Currently, CXF supports PolicyInterceptorProvider implementations for the following assertion types:

{http://schemas.xmlsoap.org/ws/2005/02/rm/policy}RMAssertion
{http://www.w3.org/2007/01/addressing/metadata}Addressing
{http://www.w3.org/2007/01/addressing/metadata}AnonymousResponses
{http://www.w3.org/2007/01/addressing/metadata}NonAnonymousResponses

along with the WS-SecurityPolicy defined assertions.

In addition, the framework offers an API to refine domain expression(s) (xml elements describing policy subjects within a policy scope) in policy attachments. There is currently only one implementation for EndpointReferenceType domain expressions (matching over the address). Another implementation, using XPath expressions, is in work.

Interaction with the Framework

Components interact with the policy framework mainly in order to:

  1. retrieve the assertions pertaining to the underlying message (at least the ones known to the component) so the component can operate on the message accordingly

  2. confirm that the assertions pertaining to the underlying message are indeed supported.

Like most other CXF features, the policy framework is itself largely interceptor based. Thus, most interaction with the framework is indirect through the Message object: Policy interceptors make AssertionInfo objects (stateful representations of assertions) available to subsequently executing, policy-aware interceptors by inserting them into the Message object. Extracting the AssertionInfo objects from the Message allows interceptors to perform steps 1. and 2. above:

import org.apache.neethi.Assertion;

public class AssertionInfo {
   ...
   public boolean isAsserted() {...}
   public void setAsserted(boolean asserted) {...}
   public Assertion getAssertion() {...}
}

The WS-Addressing and WS-RM interceptors are examples for this style of intercation.

Somtimes, Conduits and destinations also want to assert their capabilities. But they cannot normally wait for Assertion information being made available to them via the Message object: Conduits may exhibit message specific behaviour (for example, apply message specific receive timeouts), but decisions made during the initialization phase may limit their capability to do so. And Destinations cannot normally exhibit message or operation specific behaviour at all. But both may still be able to support assertions in the effective endpoint's policy.

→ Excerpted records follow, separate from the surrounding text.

DFT results

- Si(100)-(2×1), with one Cl on each dimer atom, one impact of a neutral 25 eV Ar atom, incident along the normal, aimed at a point 0.1 Å from the middle of the widest gap between the top atoms, on a line that passes 1.90 Å from Si 1.2 Å below the top and 0.15 Å from Si 2.5 Å below the top, slab at 0 K, at the moment of the greatest force on the projectile: PBEsol on r2SCAN geometries (remark: not checked against measurements; one trajectory, not a mean) E_pot relative to the resting slab plus the isolated projectile 12.91 eV
- pristine (-111) facet of m-HfO₂, one impact of a neutral 35 eV Ar atom, incident along the normal, on a line that passes 0.80 Å from O 1.2 Å below the top and 1.59 Å from Hf 1.2 Å below the top, slab at 0 K, at the moment of the greatest force on the projectile: r2SCAN+rVV10 on r2SCAN geometries (remark: not checked against measurements; one trajectory, not a mean) E_pot relative to the resting slab plus the isolated projectile 16.48 eV
- (0001) surface of graphite, one impact of a neutral 5 eV Ar atom, θ_i = 60° from the normal, impact parameters b_1 = 1.38 Å and b_2 = 1.31 Å (both top-layer C), T_s = 0 K, at F_max on the projectile: r2SCAN meta-GGA (remark: not checked against measurements; one trajectory, not a mean) E_pot relative to the resting slab plus the isolated projectile 0.94 eV
- clean (100)-oriented tungsten surface, one impact of a neutral 15 eV He atom, incident along the normal, on a line that passes 1.27 Å from W at the top and 1.01 Å from W 1.5 Å below the top, slab at 0 K, at the moment of the greatest force on the projectile: RPBE on r2SCAN geometries (remark: not checked against measurements; one trajectory, not a mean) E_pot relative to the resting slab plus the isolated projectile 13.85 eV
- clean (111)-oriented platinum surface, one impact of a neutral 6.8 eV Xe atom, θ_i = 45° from the normal, impact parameters b_1 = 0.88 Å and b_2 = 1.29 Å (both top-layer Pt), T_s = 0 K, at F_max on the projectile: r2SCAN meta-GGA (remark: not checked against measurements; one trajectory, not a mean) E_pot relative to the resting slab plus the isolated projectile 3.36 eV
- clean (111)-oriented copper surface, one impact of a neutral 5 eV H atom, normal incidence, aimed 0.1 Å from the topmost Cu atom, impact parameters 0.10 Å to top-layer Cu and 1.36 Å to Cu lying 2.1 Å below the top, slab temperature 0 K, at maximum force on the projectile: PBEsol on r2SCAN geometries (remark: not checked against measurements; one trajectory, not a mean; leaves out the loss to the electrons, which may be larger) E_pot relative to the resting slab plus the isolated projectile 4.66 eV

Their interaction with the policy framework therefore typically involves the PolicyEngine through which they obtain the effective policy for the underlying endpoint (for step 1.):

public interface PolicyEngine {
   ...
   EndpointPolicy getClientEndpointPolicy(EndpointInfo ei, 
      Conduit conduit);    
   EndpointPolicy getServerEndpointPolicy(EndpointInfo ei, 
      Destination destination); 
}

public interface EndpointPolicy {
   ...
   Policy getPolicy(); 
   Collection<Assertion> getChosenAlternative();
}

To perform step 2. they implement the Assertor interface (namely its assertMessage method):

public class Assertor {
   ...
   public boolean canAssert(QName name);
   public void assertMessage(Message message);
}

An example for policy aware conduits and destinations in CXF are the HTTP conduit and destination. They do support assertions of element type HTTPClientPolicy and HTTPServerPolicy respectively.